Hello John,
I checked qrupdate and found that actually there is a
function cholupdate (both can be used).
Thank you for pointing me in the right direction!
Best regards,
Dimitar
"John D'Errico" <woodchips@rochester.rr.com> wrote in
message <fefpkb$3lb$1@fred.mathworks.com>...
> "Dimitar Dimitrov" <mail_mitko@mathworks.com> wrote in
message <fefh5p
> $g28$1@fred.mathworks.com>...
> > Hello,
> >
> > I have B = eye(n,n) + A'*A
> >
> > where, A is an upper triangular matrix.
> > I want to make a Cholesky factorization of B.
> > So, one way is to make the product A'*A, then sum with
> > eye(n,n) and then make chol(B), however if "n" is large,
> > computing A'*A is time consuming. Is there a way to use the
> > fact that A'*A is already in a "Cholesky factorized" form?

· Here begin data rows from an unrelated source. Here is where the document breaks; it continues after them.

N3TiZr2 in Immm
functional: optB88-vdW
D(E) averaged from about 0.2 eV below to about 0.2 eV above EF: 0.400 states/eV per atom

First-principles data

C10H6N4O4 in Fmmm; HSE06+D3(BJ); lowest optical phonon at the zone centre (negative if imaginary) 84.20 cm⁻¹
CuAgCdGeSe₂Te₂ in P1; PET-MAD-S 1.6 (machine-learned potential); lowest optical phonon at the zone centre (negative if imaginary) 37.58 cm⁻¹
SnZnSe₂ (tin zinc selenide) in P4/mmm; PBEsol; lowest optical phonon at the zone centre (negative if imaginary) -54.43 cm⁻¹
Rb2O8IBr in I-4m2; MACE-MPA-0+D3(BJ) (machine-learned potential); lowest optical phonon at the zone centre (negative if imaginary) -55.75 cm⁻¹
intermetallic UPd₂Sn₃ in P6/mmm; PET-OMat-S (machine-learned potential) (remark: not the ground state); lowest optical phonon at the zone centre (negative if imaginary) -64.08 cm⁻¹
intermetallic NbZnCd₂In₃ in C2/m; PBEsol; lowest optical phonon at the zone centre (negative if imaginary) 13.91 cm⁻¹
intermetallic SrHg₂Sn₂ in P2₁/m; PET-OMat-S (machine-learned potential); lowest optical phonon at the zone centre (negative if imaginary) 10.60 cm⁻¹
ZrCo2Sb in P63/mmc; PBEsol; lowest optical phonon at the zone centre (negative if imaginary) 95.89 cm⁻¹
WMo₂NbO₈ (tungsten molybdenum niobium oxide) in P2/m; PET-MAD-S 1.6 (machine-learned potential); lowest optical phonon at the zone centre (negative if imaginary) 92.56 cm⁻¹
C₂₂F₁₄ in C2/m; r2SCAN+D3(BJ); lowest optical phonon at the zone centre (negative if imaginary) 24.73 cm⁻¹
FeCo9Pt2 in P3m1; PET-OMat-S (machine-learned potential); lowest optical phonon at the zone centre (negative if imaginary) 30.23 cm⁻¹
CoPd₂Sb₈ (cobalt palladium antimonide) in P1̄; SevenNet-0 (machine-learned potential) (remark: doubtful: it relaxed to a cell whose proportions differ from the given one's by over 8%); lowest optical phonon at the zone centre (negative if imaginary) 36.90 cm⁻¹
intermetallic MnFe₂Co in I4/mmm; MEAM (force field); lowest optical phonon at the zone centre (negative if imaginary) 169.5 cm⁻¹
intermetallic NbMoCo in I4mm; r2SCAN; lowest optical phonon at the zone centre (negative if imaginary) 133.2 cm⁻¹
YInHf₂O₇ (yttrium indium hafnium oxide) in Imma; SevenNet-l3i5 (machine-learned potential); lowest optical phonon at the zone centre (negative if imaginary) -89.05 cm⁻¹
Ta₂Sn₂S₇Se in P3m1; rVV10; lowest optical phonon at the zone centre (negative if imaginary) 17.78 cm⁻¹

compound	space group	system	theory	result
BaPd2P4	I4/mmm	(100) surface, 13.6 Å film	DFT-PBEsol	DOS within ~0.2 eV of EF 0.202 states/eV per atom
K2Au2ZrS4	C222	-	PET-OMat-S (machine-learned potential)	average volume per atom 26.5 Å3/atom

> > In other words, can we compute chol(B) without having to
> > make the actual multiplication A'*A.
>
> Just thinking here...
>
> If you know that A is upper triangular, then
> you also know its QR factorization.
>
> Q == eye(n,n)
> R == A
>
> Now, you wish to find the Cholesky factor of B,
> which is equivalent to computation of the QR
> factorization for the matrix
>
> C = [A;eye(n,n)]
>
> since C'*C == A'*A + eye(n,n)
>
> So it might be more efficient to compute the
> factor you need by row updates to the QR.

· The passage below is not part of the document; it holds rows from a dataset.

Calculated properties

| Crystal | Space group | Theory | Electronic density of states at the Fermi level N(EF) [per eV per atom] |
|---|---|---|---|
| Sc4TiIn3 | I4/mmm | r²SCAN | 0.52 |
| SrCa₂Ag | Pnma | r²SCAN | 0.76 |
| La₈Au₂Si | C2/m | r²SCAN | 0.93 |
| Fe₂RhIr₉ | P4/mmm | r²SCAN | 0.87 |
| fcc zirconium | - | r²SCAN | 1.43 |
| Fe₆GeB₂ | Immm | r²SCAN | 0.56 |
| Sr₂Pd₃As₃ | Immm | r²SCAN | 0.30 |
| V2Ni4Pt3 | P-1 | r²SCAN | 1.01 |
| LaFeRhSi₂ | I4̄m2 | r²SCAN | 0.58 |
| ScHfCo₁₀ | Pmmm | r²SCAN | 0.86 |
| Ca₃Bi₂F | Pnma | r2SCAN+rVV10 | 0.15 |
| Zr₇P₄ | C2/m | r²SCAN | 0.53 |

{"compound": "CsRh(SeO4)2", "space_group": "P-3, no. 147", "method": "r2SCAN", "average Bader volume of Cs [Å³]": 36.8, "average Bader volume of Rh [Å³]": 11.6, "average Bader volume of Se [Å³]": 8.6, "average Bader volume of O [Å³]": 15.3}
{"compound": "CsCrF6", "space_group": "R-3m, no. 166", "method": "r2SCAN+U", "average Bader volume of Cs [Å³]": 35.2, "average Bader volume of Cr [Å³]": 5.7, "average Bader volume of F [Å³]": 16.5}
GaS (C2/m), (20-1) surface by r²SCAN+rVV10 => surface energy 0.13 J m⁻²
ZrTiNb (P3m1, no. 156) by r²SCAN => net spin moment 0.00 μB/atom
Na$_2$AlNbO$_5$ (101) (Ima2, no. 46) by r²SCAN => surface energy 1.20 J m⁻²
MgInAlS$_4$ (I-4, no. 82) by r²SCAN => theoretical band gap 2.55 eV
TiW$_3$ (R-3m, no. 166) by r²SCAN (remark: the magnetic order is undecided) => net spin moment 0.00 μB/atom
Zr$_3$Pd (Cmcm, no. 63) by r²SCAN => K$_0$ 108 GPa
Ta$_4$C$_3$SCl (R3m, no. 160) by r²SCAN with spin-orbit coupling => average spin splitting at the Fermi level (r2SCAN) 110 meV
Mg3HgPo4 (Pmn21), temperature: 300 by r²SCAN+rVV10 => highest principal lattice thermal conductivity (LTC) at 300 K from an r2SCAN phonon BTE calculation 0.67 W/(m·K), isotopically pure average lattice thermal conductivity at 300 K (r2SCAN, BTE) 0.59 W/(m·K), 4-phonon to total scattering rate ratio τ$_{4ph}$⁻¹/τ$_{tot}$⁻¹ for heat-carrying modes at 300 K (r2SCAN with dispersion correction) 31 %, phonon mean free path at 50% cumulative lattice thermal conductivity at 300 K (BTE, r2SCAN) 11.2 nm, a-axis lattice thermal conductivity at 300 K (r2SCAN, phonon BTE) 0.59 W/(m·K), lattice thermal conductivity along the b axis at 300 K (BTE, r2SCAN) 0.51 W/(m·K)
SnGeO$_3$ (R-3, no. 148) by HSE06 => E$_f$ -1.55 eV per atom
Li2Ti2NbPd2AuCdAl2 (Imm2) by B3LYP => theoretical band gap 1.15 eV
TiWO5 (P4/n) by r²SCAN+U, of the electrons alone, at long wavelengths => birefringence Δn 0.321, index of refraction (n) 2.194
TlCuSe$_4$ (P2$_1$/c, no. 14) by DD-r²SCANH with spin-orbit coupling => theoretical band gap 1.13 eV
PbSnS$_2$ (P2$_1$/m, no. 11) by HSE06 => theoretical E$_g$^dir 1.54 eV
Na$_5$C$_4$S$_2$ (Cmcm, no. 63) by r²SCAN => average volume per atom 17.4 Å³ per atom
Au$_3$InO$_6$ (C2/m, no. 12) by r²SCAN => net spin moment 0.00 μB/atom
BeO (Pnma), (100) surface by r²SCAN+rVV10 => surface energy 1.33 J m⁻²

> Look at qrupdate or qrinsert. A nice feature
> of this approach is it will be much more
> accurate since you need never compute A'*A,
> an accuracy destroying computation, besides
> the time wasted to build it.
>
> Unfortunately, since you need to make n
> rank 1 updates, my guess is that the total
> time may be similar in the end, but at least
> you should gain in accuracy.
>
> John